Sequoia Capital, one of the oldest venture capital firms, is putting together a restructured, single fund to be called the Sequoia Fund, the Financial Times (FT) reported.
The Sequoia Fund will take capital from investors, filtering it to the usual Sequoia venture funds that put money into U.S. and European startups, according to the report. The fund will also hold Sequoia’s stakes in publicly listed companies like Airbnb.
The plan is intended to give Sequoia more flexibility, likewise for its investors, the report stated. The investors won’t have to put their money just toward one VC fund for several years. And Sequoia will also be able to hold onto investments longer than other VC funds. Usually, other funds must return money to investors within 10 years.
Sequoia partner Roelof Botha said in a blog post: “Investments will no longer have ‘expiration dates.’ Our sole focus will be to grow value for our companies and limited partners over the long run.”
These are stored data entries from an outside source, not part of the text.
Simulation summary

ordered PbSe0.5Te0.5 (space group P4mm, No. 99), uniaxial [001] strain of -1%
functional: DFT-LDA
volume: 29.7 Å³ per atom

MgSiN2 (space group P3m1)
functional: GGA-PBEsol
theoretical smallest direct gap: 1.532 eV
experimental value: MgSiN2 (Pna21): smallest direct gap 6.35 eV (film, optical transmittance)

epsilon-FeSi (space group P213)
functional: vdW-DF2
lowest optical phonon at the zone centre (negative if imaginary): 216.0 cm⁻¹

ordered CdS0.2Te0.8 (space group R3m, No. 160)
functional: DFT-LDA
volume: 31.2 Å³ per atom

CoMn (space group P-6m2)
functional: GGA-PBEsol
remark: doubtful
volume: 10.0 Å³ per atom

δ-TiN, (001)-plane biaxial strain: +0.75%
functional: PET-OMAD-S (machine-learned potential)
energy relative to the unstrained cell: 2.148 meV/atom
mean in-plane stress, positive in tension: 4.822 GPa

ordered Mg0.5Zn0.5O (space group P3m1, No. 156), uniaxial [0001] strain of +1.5%
functional: PBE+D3
theoretical band gap: 1.58 eV
experimental value: Mg0.5Zn0.5O (alloy): band gap 4.5 eV (film)

LaSc2AlN4 (space group P2/m), on the lattice of YSc2AlN4
functional: r²SCAN
theoretical band gap: 0.41 eV

Fe2Co4CdSi (space group R-3m), on the lattice of Fe2Co4ZnSi
functional: GGA-PBEsol
remark: doubtful
density of states within about 0.2 eV of the Fermi level: 0.417 states/eV per atom
spin polarisation near the Fermi level: 4.21 %

RbLaTi2S6 (space group P4/mmm)
functional: GGA-PBE
volume: 21.9 Å³ per atom

zincblende InP (space group F-43m, No. 216)
functional: GGA-PBE
density: 4.577 g/cm³
mean distance to the nearest neighbour: 2.580 Å
lattice constant a: 5.959 Å
shortest distance from In to another atom: 2.580 Å
experimental value: density 4.79 g/cm³ (300 K), a = 5.869 Å (cubic)

InScGaAlS6 (space group R3, No. 146)
functional: SevenNet-0 (machine-learned potential)
bulk modulus: 78 GPa

Ge2Si (space group Imma, No. 74), applied [001]–[100] shear of +2.25%
functional: PET-OMAD-S (machine-learned potential)
energy relative to the unstrained cell: 1.899 meV/atom
shear stress: 1.228 GPa

rocksalt FeO, uniaxial [111] strain of +4.5%
functional: GGA-PBE
net moment: 2.00 μB per atom

ZrTi3Si3Ge (space group Pm, No. 6)
functional: DFT-LDA
density of states within about 0.2 eV of the Fermi level: 0.313 states/eV per atom

Ti2MoN3 (space group P-3m1, No. 164)
functional: GGA-PBE
density of states within about 0.2 eV of the Fermi level: 0.507 states/eV per atom

LiPt7 (space group Fm-3m), +1.6% uniaxial strain along [110]
functional: PET-OMat-S (machine-learned potential)
volume: 15.2 Å³ per atom
experimental value: unstrained LiPt7 (Fm-3m): volume 14.41 Å³/atom (diffraction)

ordered BeSe0.75S0.25 (space group P-43m, No. 215)
functional: PBEsol0
theoretical smallest direct gap: 4.064 eV

CdHg4S5 (space group Imm2)
functional: Stillinger-Weber (force field)
shear modulus (Hill average): 27.19 GPa
Young's modulus (Hill average): 71.85 GPa
Poisson's ratio (Hill average): 0.321
longitudinal speed of sound in a polycrystal: 3.808 km/s
transverse speed of sound in a polycrystal: 1.954 km/s
elastic Debye temperature: 222.6 K

CoRuGeSi (space group P4mm, No. 99)
functional: GGA-PBEsol
volume: 12.7 Å³ per atom

1T-SnSe2 (space group P-3m1, No. 164), (0001)-plane biaxial strain: +1.5%
functional: rev-vdW-DF2
volume: 27.1 Å³ per atom
experimental value: unstrained SnSe2 (P-3m1): volume 25.73 Å³/atom (diffraction)

FeCo2Pd (space group C2/m, No. 12)
functional: r²SCAN
density of states within about 0.2 eV of the Fermi level: 0.685 states/eV per atom
mean Fermi velocity: 4.143 10⁵ m/s
spin polarisation near the Fermi level: -61.65 %
largest spin moment on one atom: 3.103 μB

ordered Mg0.5Cd0.5Te (space group P-4m2, No. 115), -2.4% axial strain along [001] at fixed cross-section
functional: GGA-PBEsol
theoretical band gap: 1.58 eV

La3NbO7 (space group Cmcm, No. 63), uniaxial [100] strain of +1.2%
functional: HSE06@PBE
theoretical smallest direct gap: 4.864 eV

GeBiInSe4 (space group I-4m2, No. 119), under an applied pressure of 2 GPa
functional: GGA-PBE
lattice constant a: 5.742 Å
lattice constant c: 11.10 Å
density: 6.464 g/cm³
mean distance to the nearest neighbour: 2.718 Å
mean distance from the Se site to its first shell of neighbours: 2.833 Å

W3Mo2 (space group Fmmm), -3% biaxial strain in the (001) plane
functional: GGA-PBEsol
longest distance from Mo to its first shell of neighbours: 2.744 Å
strain normal to the (001) plane: 2.649 %

ordered WS1.25Se0.75 (space group Cm, No. 8), Cm ordering, 45% unlike pairs
functional: HSE06@PBE
theoretical smallest direct gap: 1.822 eV

CaCl2-type CaBr2, (100)-plane biaxial strain: +1.2%
functional: GGA-PBEsol
hole mass (harmonic mean over directions): 0.839 m_e
energy relative to the unstrained cell: 0.806 meV/atom
mean in-plane stress, positive in tension: 0.376 GPa

tetragonal perovskite LiLaTi2O6
functional: GGA-PBEsol
remark: doubtful
mean electron mass: 0.60 electron masses

InAlO3 (space group R-3c, No. 167)
functional: r²SCAN
hole mass (harmonic mean over directions): 1.866 m_e

CdGeN2 (space group P3m1, No. 156)
functional: WC
density of states within about 0.2 eV of the Fermi level: 0.141 states/eV per atom

SnO2 (space group P3121, No. 152)
functional: DFT-LDA
lowest optical phonon at the zone centre (negative if imaginary): 106.3 cm⁻¹
mean electronic relative permittivity: 4.424
long-wavelength refractive index (mean over directions): 2.103
experimental value: SnO2 (P42/mnm): electronic permittivity 4.1 (approximate value); SnO2 (rutile, P42/mnm): refractive index 2.006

Sequoia will also be filing with the U.S. Securities and Exchange Commission (SEC) to become a registered investment adviser, which will let it put more money into cryptocurrencies, public stocks and private shares that aren’t bought directly from firms, FT reported.
Endowments and other large institutions have seen strident gains in venture investments in the last year, according to the report. Public investors have been interested in tech companies, even ones that aren’t earning revenue. Venture capitalists have been investing more than usual.
Even though the median U.S. venture capital fund increased by 88.1% in the year through June, many returns are unrealized, the report stated. Companies are staying private longer, and venture capitalists are keeping public stakes to look for further gains.
Last month, Sequoia invested in Australian FinTech Airwallex, which got $200 million from the firm as well as other investors in its Series E funding round.